**Work instruction:** In the entries below, find the line with "HSE06 hybrid DFT run on Se" and the line with "DFT (PBEsol) run on intermetallic". Print those two and everything between them exactly, and nothing else.

**Task data:**

BEGIN

formula, symmetry, method, result
langasite-type Sr3Fe3SbSi2O14, -, r²SCAN+U, magnitude of the Fe spin magnetic moment with spin-orbit coupling 3.83 μ_B; net spin moment with SOC 5.00 μB per formula unit
MnHfSe4, "P2/m, #10", r²SCAN+rVV10, magnitude of the Mn spin magnetic moment with spin-orbit coupling 3.28 μ_B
Formula	Space group	Case	Theory	Remark	Result
K2MoO3S	P-1	Se substituting for S, 1 in 4	DD-RSH-CAM	-	calculated maximum bandgap in the neighbourhood of the Fermi energy 5.684 eV; calculated gap between the highest occupied and lowest unoccupied levels 5.684 eV
CrIr3	Pm-3m	Ni substituting for Ir, 16.7% Ni	GGA-PBEsol	-	length of lattice vector a 3.742 Å; average nearest-neighbor distance at the 12-coordinate dopant site 2.646 Å; atomic volume change ΔΩ/Ω0 -2.721 %
Ta3Sc2C4	C2/m	-	r²SCAN	-	average volume per atom 12.8 Å³ per atom
Sr2HfSnO6	P21/c	-	GGA-PBEsol	-	calculated maximum bandgap in the neighbourhood of the Fermi energy 4.181 eV; calculated gap between the highest occupied and lowest unoccupied levels 4.181 eV
Ti3VC2N2	C2/m	(010) surface, 6.0 Å film	HSE06	doubtful: the average over energy may be far from the value at the Fermi level itself, and can even change the other way	density of electronic states g(E) within roughly 0.2 eV on either side of the Fermi level 0.359 states/eV per atom
GaPd2MgSr	I-4m2	(100) surface, film 8.4 angstroms in thickness	r²SCAN	-	γ_surf 0.95 J m⁻²
Ir8Cr	I4/mmm	substitutional Zn on the Ir site (Zn(Ir)) (next to 1 Cr and 11 Ir), site fraction 1/24	r²SCAN	-	ΔE_sub 0.35 eV
W3VTa2	P4/mmm	-	r²SCAN	-	density of electronic states g(E) within roughly 0.4 eV on either side of the Fermi level 0.773 states/eV per atom
Mo2W3Ta3	P-1	neutral Mo-on-Ta antisite defect (Mo(Ta)) (next to 2 Mo and 6 W), supercell of 32 atoms	r2SCAN+SOC	-	density of electronic states g(E) within roughly 0.4 eV on either side of the Fermi level 0.468 states/eV per atom
In8Cd	I4/mmm	-	r²SCAN	-	density of electronic states g(E) within roughly 0.4 eV on either side of the Fermi level 0.410 states/eV per atom
HfLa4As5	I4	(100) surface, film 14.1 angstroms in thickness	r²SCAN	-	E_vac − EF 3.20 eV
HfNH	F-43m	substitutional As on the N site (As(N)), doped with 12.5% arsenic	r²SCAN	-	calculated maximum bandgap in the neighbourhood of the Fermi energy 1.793 eV; calculated gap between the highest occupied and lowest unoccupied levels 1.793 eV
LDA run on cadmium nickel chloride (CdNiCl4) [C2/m, monoclinic] (remark: without LO-TO splitting) finished: highest Γ-point phonon frequency = 265 1/cm
PBE+D3(BJ) run on GaSBr [Pmmn, orthorhombic], uniaxial strain ε = -3.6% along [010] (remark: without LO-TO splitting) finished: highest Γ-point phonon frequency = 381 1/cm
PET-MAD-S 1.6 (machine-learned potential) run on Sb2S2Te [I4/mmm, tetragonal] (remark: without LO-TO splitting) finished: highest Γ-point phonon frequency = 291 1/cm
non-SCC DFTB (tight binding) run on 4H-carborundum, uniaxial strain ε = +2.4% along [1-100] (remark: without LO-TO splitting) finished: highest Γ-point phonon frequency = 790 1/cm; vs measured: unstrained SiC (3-layer polytype, F-43m): highest zone-centre phonon = 795 cm⁻¹ (Raman)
According to DFT-r2SCAN, Mg2LaN2 (space group P-3m1) has a density of 5.02 g/cm3, a formation energy with respect to competing phases of 149 meV per atom, a cohesive energy of the solid of 4.31 eV per atom and a density of states at the Fermi energy of 0.26 per eV per atom.
At the r2SCAN+U level, CrBe2CuO4 (space group P-3m1) shows a density of 4.70 g/cm3 and a formation energy with respect to competing phases of 41 meV per atom.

First-principles data

compound  space group  case  method  cell volume per atom [Å³/atom]  measured
cubic perovskite lanthanum orthoferrite  -  under an applied pressure of 6 GPa  CHGNet 0.3.0 (machine-learned potential)  11.9  LaFeO3 (Pnma) at ambient pressure: volume = 12.10 Å³/atom (50 K, diffraction)
Li₄Tl₃GaSe₈  #160  -  PBE  27.1  -
CrCoP  Pnma  -  PBEsol  10.7  -
antimony(III) sulfide  #166  -  PET-OMAD-S+D3(BJ) (machine-learned potential)  22.3  Sb2S3 (Pnma): volume = 24.38 Å³/atom (293 K, diffraction)
wurtzite indium(III) phosphide  #186  +1.6% uniaxial strain parallel to [11̄00]  r2SCAN  25.8  unstrained InP (F-43m): volume = 25.03 Å³/atom (diffraction)
MoWS₂Se₂  #187  -0.75% equibiaxial strain in (0001)  PBE+D3(BJ)  18.3  -
CaZrPb2Si2  Imm2  -  PET-OMat-S (machine-learned potential)  25.7  -
In₂B₃N₃Sb₂  #8  under an applied pressure of 5 GPa  PET-OMAD-S (machine-learned potential)  14.0  -
skutterudite LaRu₄P₁₂  -  +0.5% uniaxial strain parallel to [001]  PBEsol  15.3  -
orthorhombic silicon(IV) sulfide  #72  +2.4% equibiaxial strain in (001)  SevenNet-0+D3(BJ) (machine-learned potential)  24.8  unstrained SiS2 (Ibam): volume = 24.96 Å³/atom (diffraction)
LiCaCuAl  F-43m  -  SevenNet-l3i5 (machine-learned potential)  18.1  -
cubic CaTiO3  Pm-3m  -  vdW-DF-cx  11.5  CaTiO3 (Pnma): volume = 11.18 Å³/atom (diffraction)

Computed values

r2SCAN meta-GGA run on Sn₃N₄ (tin nitride) in #159 finished: calculated band-gap energy = 0.49 eV [experiment: Sn3N4 (γ, spinel, Fd-3m): band gap 1.6 eV (direct, approximate)]
HSE06 hybrid DFT run on CrMoO₆ (chromium molybdenum oxide), ultrathin sheet, +1% biaxial strain in its plane finished: calculated band-gap energy = 2.51 eV
DFT (PBEsol) run on Cu₄CoIrMoW in #38, +1% biaxial strain in the (001) plane, other dimensions held finished: calculated band-gap energy = 0.00 eV
HSE06@PBE run on Ta₂O₅ (tantalum oxide) in #8, +4.5% uniaxial strain along [001] finished: calculated band-gap energy = 4.80 eV [experiment: unstrained Ta2O5 (phase not stated): band gap 4.0 eV]
DFT (PBE) run on ZrTaGe₂ (zirconium tantalum germanide) in #25, at 5 GPa finished: calculated band-gap energy = 0.00 eV
HSE06 hybrid DFT run on Se in #152 finished: calculated band-gap energy = 1.06 eV [experiment: band gap 1.79 eV (hexagonal (grey, metallic), 300 K)]
r2SCAN meta-GGA run on intermetallic PtAgSn₂ in #164, on the lattice of PtCuSn2 finished: calculated band-gap energy = 0.00 eV
PBE+D4 run on CdZnTe₂ (cadmium zinc telluride) in #115 finished: calculated band-gap energy = 0.91 eV
r2SCAN+rVV10 run on MgAl2PbO6 in P4/mmm finished: calculated band-gap energy = 0.00 eV
DFT (PBEsol) run on NaAg₃Li₄S₄ (sodium silver lithium sulfide) in #215 finished: calculated band-gap energy = 1.10 eV
GFN1-xTB (tight binding) run on AlB₅N₆ in #189, +3% uniaxial strain along [1-100], other dimensions held finished: calculated band-gap energy = 2.16 eV
GW (G0W0@PBE) run on Ca₂NCl in #164 finished: calculated band-gap energy = 3.26 eV
DFT (PBEsol) run on intermetallic CuAl₃ in #166, +0.5% biaxial strain in the (11-20) plane finished: calculated band-gap energy = 0.00 eV
DFT-LDA run on Mo₂W₂STe₇ in #6, +2% uniaxial strain along [100] finished: calculated band-gap energy = 0.53 eV
HSE06@PBE run on SnGe₃O₈ in #71 finished: calculated band-gap energy = 3.00 eV
rSCAN run on Rb₃CsH₂Br₂ in #139 finished: calculated band-gap energy = 3.16 eV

clean Cu(111) vs. amorphous SiO2 with 4.1 OH/nm², initial uptake of tetrakis(dimethylamido)hafnium after the inhibitor acetic acid (100 Pa; a layer with a one-molecule gap in each cell wherever it stays), p_precursor = 10 Pa by transition-state theory on r²SCAN+rVV10 (no better than guessing on published processes) (remark: this method missed its lab check on sticking probabilities; first steps on ideal surfaces, not a film's selectivity; one patch of a glass that a learned potential made; the limits are for a further step that takes 1 s or no time; the slab has a lower form; this approach missed its lab check on selectivity; uptake on Cu(111) is rough; uptake on SiO2 is rough) -> lower limit of log10 of the uptake rate on Cu(111) over that on SiO2 (150 °C) -11.1, lower limit of log10 of the uptake rate on Cu(111) over that on SiO2 (250 °C) -10.8, upper limit of log10 of the uptake rate on Cu(111) over that on SiO2 (150 °C) -7.0, upper limit of log10 of the uptake rate on Cu(111) over that on SiO2 (250 °C) -6.0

END

**Response to the exercise:**
HSE06 hybrid DFT run on Se in #152 finished: calculated band-gap energy = 1.06 eV [experiment: band gap 1.79 eV (hexagonal (grey, metallic), 300 K)]
r2SCAN meta-GGA run on intermetallic PtAgSn₂ in #164, on the lattice of PtCuSn2 finished: calculated band-gap energy = 0.00 eV
PBE+D4 run on CdZnTe₂ (cadmium zinc telluride) in #115 finished: calculated band-gap energy = 0.91 eV
r2SCAN+rVV10 run on MgAl2PbO6 in P4/mmm finished: calculated band-gap energy = 0.00 eV
DFT (PBEsol) run on NaAg₃Li₄S₄ (sodium silver lithium sulfide) in #215 finished: calculated band-gap energy = 1.10 eV
GFN1-xTB (tight binding) run on AlB₅N₆ in #189, +3% uniaxial strain along [1-100], other dimensions held finished: calculated band-gap energy = 2.16 eV
GW (G0W0@PBE) run on Ca₂NCl in #164 finished: calculated band-gap energy = 3.26 eV
DFT (PBEsol) run on intermetallic CuAl₃ in #166, +0.5% biaxial strain in the (11-20) plane finished: calculated band-gap energy = 0.00 eV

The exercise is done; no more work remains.